On Thursday, the Fair Trade Commission Chairman Kim Sang-jo had urged the owner families of conglomerates to sell off stocks of non-key affiliates, referring to the businesses of system integration, real estate, logistics and advertising.
“Following Kim’s remark, shares of Samsung SDS -- whose main business is system integration -- plunged and small shareholders have suffered huge losses,” said the group of the firm’s small shareholders in a statement on Monday.
|Fair Trade Commission Chairman Kim Sang-jo (Yonhap)|
The shareholders’ group also asked the FTC to clarify what are the standards to classify key affiliates and non-key affiliates, what are legal grounds to sell off shares of non-key affiliates and what are measures to make up for the losses of small shareholders.
“If appropriate measures are not taken, we will take legal action against Kim Sang-jo,” the group said.
Around 60 people have signed a petition on the Cheong Wa Dae website demanding the dismissal of Kim Sang-jo, saying, he is “disturbing the market and damaging small shareholders.”
Although Kim did not mention Samsung SDS on Thursday, the firm is known as one of Kim’s targets to reform conglomerates as it is in the center of Samsung’s complicated corporate governance structure.

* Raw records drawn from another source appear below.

Simulation summary

| formula | symmetry | theory | formation energy from the elements [eV per atom] |
|---|---|---|---|
| Cu2WSe4 | I-42m | PBE | -0.34 |
| Sn4SrK2 | P21/m | r2SCAN | -0.46 |
| BeTlSiF7 | P3m1 | r2SCAN0 | -3.21 |
| Gd6N3Cl4F5 | P-4m2 | r2SCAN | -2.97 |
| NiAgF3 | R-3c | r2SCAN | -1.83 |
| Cs2NaLaP2 | P-4m2 | r2SCAN | -0.87 |
| TcReO5Cl | P4/nmm | r2SCAN+rVV10 | -1.52 |
| ZnNa2Se2 | Ibam | PBEsol | -0.91 |
| PbFrI3 | Cmcm | r2SCAN+rVV10 | -1.16 |
| Mo2AcCsO8 | P-3m1 | HSE06 | -2.40 |
| FeTiB | Pnma | PBEsol | -0.68 |
| LiTi3As2Te2 | R-3m | r2SCAN+rVV10 | -0.99 |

First-principles data

With DFT (PBEsol), we obtain for the (110) surface of Bi3Te2Se2 (C2/m) (12.5 Å film) an E<sub>vac</sub> − E<sub>F</sub> of 4.2 eV. Calculations on the (100) surface of MnNi2Zn (I4/mmm) (7.5 Å film) with WC yield an E<sub>vac</sub> − E<sub>F</sub> of 4.3 eV. With DFT (PBEsol), we obtain for a (100) film of YNiSiN (about 7 Å thick (on the ordered crystal's own axes), with Co for the outermost Ni) an E<sub>vac</sub> − E<sub>F</sub> of 3.8 eV. With TM, we obtain for a (100)-oriented surface of rhodium monoarsenide (RhAs) (Pnma) (11.2 Å film) an E<sub>vac</sub> − E<sub>F</sub> of 4.9 eV. With hybrid DFT (HSE06), we obtain for a (110) film of VNi (about 9 Å thick ({100} on the underlying cubic axes), with Pt for the outermost Ni) an E<sub>vac</sub> − E<sub>F</sub> of 4.8 eV. Calculations on a (100)-oriented surface of Ca<sub>2</sub>CuFeO<sub>3</sub>Se (P4/nmm) (3.8 Å film) with hybrid DFT (HSE06) yield an E<sub>vac</sub> − E<sub>F</sub> of 3.7 eV. With hybrid DFT (HSE06), we obtain for the (001) surface of HfTa5W6 (Immm) (20.5 Å film) an E<sub>vac</sub> − E<sub>F</sub> of 5.0 eV. Calculations on a (100)-oriented surface of Hf<sub>2</sub>IrSi<sub>2</sub> (Immm) (3.8 Å film) with DFT (r2SCAN) yield an E<sub>vac</sub> − E<sub>F</sub> of 4.4 eV. Calculations on a (0001)-oriented surface of tin (Sn) (P6<sub>3</sub>/mmc) (15.1 Å film, hydrogen-capped) with WC yield an E<sub>vac</sub> − E<sub>F</sub> of 4.5 eV. Calculations on a (100)-oriented surface of HfZr<sub>5</sub>N<sub>5</sub> (C2/m) (14.5 Å film) with DFT (r2SCAN) yield an E<sub>vac</sub> − E<sub>F</sub> of 2.9 eV. Calculations on a (11-20)-oriented surface of Au<sub>2</sub>GeSb (R-3m) (7.9 Å film) with r2SCAN+SOC yield an E<sub>vac</sub> − E<sub>F</sub> of 4.7 eV. Calculations on a (100)-oriented surface of Nb<sub>3</sub>Ge<sub>2</sub> (P4/mbm) (3.4 Å film) with r2SCAN+D3(BJ) yield an E<sub>vac</sub> − E<sub>F</sub> of 4.3 eV. With HISS, we obtain for a (110)-oriented surface of Rh<sub>2</sub>NiAl (Fm-3m) (6.2 Å film) an E<sub>vac</sub> − E<sub>F</sub> of 4.7 eV. Calculations on a (010)-oriented surface of Au<sub>4</sub>GeBi<sub>2</sub> (P2<sub>1</sub>/m) (9.2 Å film) with DFT (r2SCAN) yield an E<sub>vac</sub> − E<sub>F</sub> of 4.6 eV. With DFT (LDA), we obtain for a (110)-oriented surface of W<sub>2</sub>MoCo<sub>3</sub> (Pmm2) (8.5 Å film) an E<sub>vac</sub> − E<sub>F</sub> of 5.2 eV. With mBEEF, we obtain for a (110)-oriented surface of RhCo<sub>2</sub>Ni<sub>2</sub>Al<sub>5</sub> (P4/mmm) (8.1 Å film) an E<sub>vac</sub> − E<sub>F</sub> of 5.0 eV. With hybrid DFT (HSE06), we obtain for a (10-11)-oriented surface of Mg<sub>4</sub>YCu<sub>2</sub> (R-3m) (12.2 Å film) an E<sub>vac</sub> − E<sub>F</sub> of 3.7 eV. With hybrid DFT (HSE06), we obtain for the (001) surface of Ca8Mg2Rh (C2/m) (20.1 Å film) an E<sub>vac</sub> − E<sub>F</sub> of 2.9 eV. With DFT (PBEsol), we obtain for carbon-site phosphorus (P<sub>C</sub>) in a sheet of Nb<sub>2</sub>CSe<sub>2</sub> (1 in 9) an E<sub>vac</sub> − E<sub>F</sub> of 5.0 eV. With DFT (LDA), we obtain for Cl substituting for Se in a sheet of HfSe2 (1 in 32) an E<sub>vac</sub> − E<sub>F</sub> of 5.2 eV. With DFT (PBEsol), we obtain for a (110)-oriented surface of CoCu<sub>2</sub>Al<sub>2</sub> (I4mm) (6.3 Å film) an E<sub>vac</sub> − E<sub>F</sub> of 4.8 eV. Calculations on a (100)-oriented surface of SrCo<sub>2</sub>N<sub>2</sub> (I4/mcm) (9.0 Å film) with r2SCAN+rVV10 yield an E<sub>vac</sub> − E<sub>F</sub> of 3.5 eV. Calculations on a (101)-oriented surface of Sc<sub>2</sub>Sb (P4/nmm) (7.3 Å film) with DFT (PBEsol) yield an E<sub>vac</sub> − E<sub>F</sub> of 2.6 eV. With DFT (r2SCAN), we obtain for a (110)-oriented surface of TaCoCuAl (P4mm) (4.0 Å film) an E<sub>vac</sub> − E<sub>F</sub> of 4.5 eV.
GGA-PBE run on rock-salt scandium arsenide, ε_biax = +2% in the (001) plane, all other strains zero finished: density of states within about 0.2 eV of the Fermi energy = 0.136 states/eV per atom, E_strain = 10.47 meV per atom, half-trace of the in-plane stress tensor (compression negative) = 3.930 GPa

PBEsol run on LuScS2Br2, neutral Lu monovacancy (V_Lu) in a sheet, periodic cell with 36 atoms (remark: doubtful: the moment doesn't fit the electron count, so bands are partly filled on this k-mesh) finished: total magnetization of the cell = 2 μB, maximum site-projected spin moment = 0.468 μB
r²SCAN run on ordered AlP0.5As0.5 [R-3m], (11-20) facet, 3.6-Å-thick slab finished: calculated electronic band gap = 0.50 eV
PBEsol run on La5YSb6 [C2/m], (010) facet, 13.6-Å-thick slab finished: E_surf = 1.03 J m⁻²
MVS run on CdZn2S2Se [R3m], (11-20) facet, 9.8-Å-thick slab finished: electron affinity (EA) = 3.44 eV
HSE06+D3(BJ) run on ZrTi2SnS8 [P2/m] finished: calculated largest energy gap near the Fermi level = 0.735 eV, calculated HOMO-LUMO gap = 0.735 eV
HSE06+D3 run on ZrSe2 [P-6m2], isolated sheet, 3 layers thick finished: calculated direct gap Eg,dir = 1.803 eV; vs measured: bulk ZrSe2 (P-3m1): smallest direct gap = 1.61 eV
PBEsol run on Y7Co2Te2 [Imm2] finished: V/N = 25.1 Å^3/atom
PBEsol run on SnGe6 [P-1], Al-for-Sn substitution (Al_Sn), 1/4 substitution finished: unit-cell parameter a = 4.047 Å, unit-cell edge length b = 9.182 Å, cell length c = 10.02 Å, mean dopant–neighbour distance over the 4 closest atoms = 2.511 Å, ΔV/V (per-atom volumes) = -1.689 %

DFT results

ReCo3Sr4O12 (space group P4/mmm)
functional: PBE+U
maximum spin magnetic moment on a single atom: 2.970 μ_B

WMoN2 (space group Pmm2), +3% biaxial strain in the (001) plane
functional: DFT (PBE)
average volume per atom: 10.7 Å³/atom

ordered CaSiSe1.5Te1.5 (space group Cm)
functional: DFT (PBEsol)
electronic density of states near the Fermi level (within about 0.2 eV): 0.301 states/eV per atom

ordered Sn0.25Si0.75C (space group P-43m), uniaxially strained by -3.6% along [111], zero transverse strain
functional: MACE-MPA-0 (machine-learned potential)
E_strained − E_unstrained: 18.65 meV atom⁻¹
longitudinal stress in uniaxial tension (+) or compression (−): -14.69 GPa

Currently, Samsung’s owner family holds a 17.01 percent stake of Samsung SDS. Samsung Electronics Vice Chairman Lee Jae-yong holds a 9.2 percent and his two sisters Lee Boo-jin and Lee Seo-hyun hold 3.9 percent each. Samsung Chairman Lee Kun-hee holds a 0.01 percent.
Samsung SDS has a major stake in Samsung’s two key arms: Samsung Electronics (22.58 percent stake) and Samsung C&T Corporation (17.08 percent stake).
After Kim’s remarks, shares of some affiliates in the businesses Kim mentioned plunged the following day.
Shares of Samsung SDS fell 14 percent, Shinsegae’s system integration arm Shinsegae I&C saw a 13.7 percent fall and Hyundai Motor’s advertising firm Innocean saw a drop of 7 percent on Friday.
The FTC spokesperson said it would deliver its position within two weeks in response to the shareholders’ group.